(PROBLEM): Name every filter suggested in the forum thread below.

Re: FS with different folds of CV

Peter Reutemann
> The main aim of my project is to check the consistency of various FS algorithms. One option is to check which metrics FS algorithms select when we use different seeds randomly, taking into account we used the same fold CV. Another option is to assess the consistency of FS when we change the fold number i..e 10 fold, 5 fold, 3 fold etc.
>
> Could you please guide me what other options are available when we change a little bit the training sample so that we evaluate the consistency of FS algorithms?

You could randomly remove instances from your dataset (Randomize
filter followed by a RemoveRange or RemovePercentage) or add noise
(AddNoise filter):
https://weka.sourceforge.io/doc.dev/weka/filters/unsupervised/instance/RemoveRange.html
https://weka.sourceforge.io/doc.dev/weka/filters/unsupervised/instance/RemovePercentage.html
https://weka.sourceforge.io/doc.dev/weka/filters/unsupervised/attribute/AddNoise.html

I don't use any feature selection methods, so not sure whether
introducing missing values (or replacing them) has any impact:
https://github.com/fracpete/missing-values-imputation-weka-package

Cheers, Peter
--
Peter Reutemann
Dept. of Computer Science
University of Waikato, NZ
+64 (7) 858-5174
http://www.cms.waikato.ac.nz/~fracpete/
http://www.data-mining.co.nz/
_______________________________________________
Wekalist mailing list -- [hidden email]
Send posts to [hidden email]
To unsubscribe send an email to [hidden email]
To subscribe, unsubscribe, etc., visit https://list.waikato.ac.nz/postorius/lists/wekalist.list.waikato.ac.nz
List etiquette: http://www.cs.waikato.ac.nz/~ml/weka/mailinglist_etiquette.html
Reply | Threaded
Open this post in threaded view
|

Re: FS with different folds of CV

neha.bologna
Thank you Peter for your feedback.

(RECORDS PROVIDED):
cubic Li₄Si [P2₁3]
functional: ML-r2SCAN shifted to the HSE06 gap
maximum theoretical PV efficiency for a 0.5-micrometer-thick absorber (direct absorption only): 12.8 %

monoclinic C₁₂H₁₄BiBr₅N₂ [P2₁]
functional: ML-r2SCAN+rVV10 shifted to the HSE06 gap
maximum theoretical PV efficiency for a 0.5-micrometer-thick absorber (direct absorption only): 10.8 %

monoclinic Ac₃AlO₆ [P2₁/c]
functional: ML-r2SCAN shifted to the HSE06 gap
maximum theoretical PV efficiency for a 0.5-micrometer-thick absorber (direct absorption only): 0.0 %

monoclinic F₁₂Mg₂MnPtSn₂ [C2/c]
functional: ML-r2SCAN+U shifted to the HSE06 gap
maximum theoretical PV efficiency for a 0.5-micrometer-thick absorber (direct absorption only): 0.5 %

orthorhombic BrCaS₂V [Cmcm]
functional: ML-r2SCAN shifted to the HSE06 gap
maximum theoretical PV efficiency for a 0.5-micrometer-thick absorber (direct absorption only): 24.4 %

CaPu2MgAg4Cl16 [R3m]
functional: ML-r2SCAN+rVV10 shifted to the HSE06 gap
maximum theoretical PV efficiency for a 0.5-micrometer-thick absorber (direct absorption only): 27.3 %

orthorhombic FrH₃Pt [Imma]
functional: ML-r2SCAN shifted to the HSE06 gap
maximum theoretical PV efficiency for a 0.5-micrometer-thick absorber (direct absorption only): 1.7 %

LuH8C13N6O5 [Pbcn]
functional: ML-r2SCAN+rVV10 shifted to the HSE06 gap
maximum theoretical PV efficiency for a 0.5-micrometer-thick absorber (direct absorption only): 2.7 %

monoclinic Be₃Hg₇Si₃Te₁₆ [Pc]
functional: ML-r2SCAN+rVV10 shifted to the HSE06 gap
maximum theoretical PV efficiency for a 0.5-micrometer-thick absorber (direct absorption only): 29.3 %

Na7Sc2ZnOsO10 [P21/c]
functional: ML-r2SCAN shifted to the HSE06 gap
maximum theoretical PV efficiency for a 0.5-micrometer-thick absorber (direct absorption only): 4.1 %

orthorhombic potassium tetrathiophosphate [Pnma]
functional: ML-r2SCAN+rVV10 shifted to the HSE06 gap
maximum theoretical PV efficiency for a 0.5-micrometer-thick absorber (direct absorption only): 0.0 %

orthorhombic CuSb₃SrTe₆ [Pmc2₁]
functional: ML-r2SCAN shifted to the HSE06 gap + SOC
maximum theoretical PV efficiency for a 0.5-micrometer-thick absorber (direct absorption only): 14.4 %

trigonal AgF₆GaSr [P-31c]
functional: ML-r2SCAN shifted to the HSE06 gap + SOC
maximum theoretical PV efficiency for a 0.5-micrometer-thick absorber (direct absorption only): 0.1 %

orthorhombic MnO₅Sr₂Y [Cmcm]
functional: ML-r2SCAN+U shifted to the HSE06 gap
maximum theoretical PV efficiency for a 0.5-micrometer-thick absorber (direct absorption only): 1.2 %

monoclinic Ag₂B₂HfO₆ [C2/m]
functional: ML-r2SCAN shifted to the HSE06 gap
maximum theoretical PV efficiency for a 0.5-micrometer-thick absorber (direct absorption only): 0.4 %

orthorhombic BiIn₂NaO₈ [Imm2]
functional: ML-r2SCAN+U shifted to the HSE06 gap
maximum theoretical PV efficiency for a 0.5-micrometer-thick absorber (direct absorption only): 8.2 %

tetragonal BaMnS₅Tl₂ [I4/mcm]
functional: ML-r2SCAN+rVV10 shifted to the HSE06 gap
maximum theoretical PV efficiency for a 0.5-micrometer-thick absorber (direct absorption only): 26.2 %

triclinic C₈H₂₀InN₃ [P-1]
functional: ML-r2SCAN+rVV10 shifted to the HSE06 gap
maximum theoretical PV efficiency for a 0.5-micrometer-thick absorber (direct absorption only): 0.0 %

trigonal SSe₃W₂ [P3m1]
functional: ML-r2SCAN+rVV10 shifted to the HSE06 gap
maximum theoretical PV efficiency for a 0.5-micrometer-thick absorber (direct absorption only): 15.3 %

monoclinic Bi₃S₆Y [P2₁/m]
functional: ML-r2SCAN+rVV10 shifted to the HSE06 gap
maximum theoretical PV efficiency for a 0.5-micrometer-thick absorber (direct absorption only): 16.8 %

H29C27N8Cl [P21/m]
functional: ML-r2SCAN+rVV10 shifted to the HSE06 gap
maximum theoretical PV efficiency for a 0.5-micrometer-thick absorber (direct absorption only): 0.5 %

trigonal Ba₂CaSe₃ [P-3m1]
functional: ML-r2SCAN+rVV10 shifted to the HSE06 gap
maximum theoretical PV efficiency for a 0.5-micrometer-thick absorber (direct absorption only): 2.7 %

orthorhombic LaP₃S₁₂Y₂ [Pna2₁]
functional: ML-r2SCAN+rVV10 shifted to the HSE06 gap
maximum theoretical PV efficiency for a 0.5-micrometer-thick absorber (direct absorption only): 1.2 %

Ba3MoN4 [Pmn21]
functional: ML-r2SCAN shifted to the HSE06 gap
maximum theoretical PV efficiency for a 0.5-micrometer-thick absorber (direct absorption only): 5.6 %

(YOUR SOLUTION): Randomize, RemoveRange, RemovePercentage, AddNoise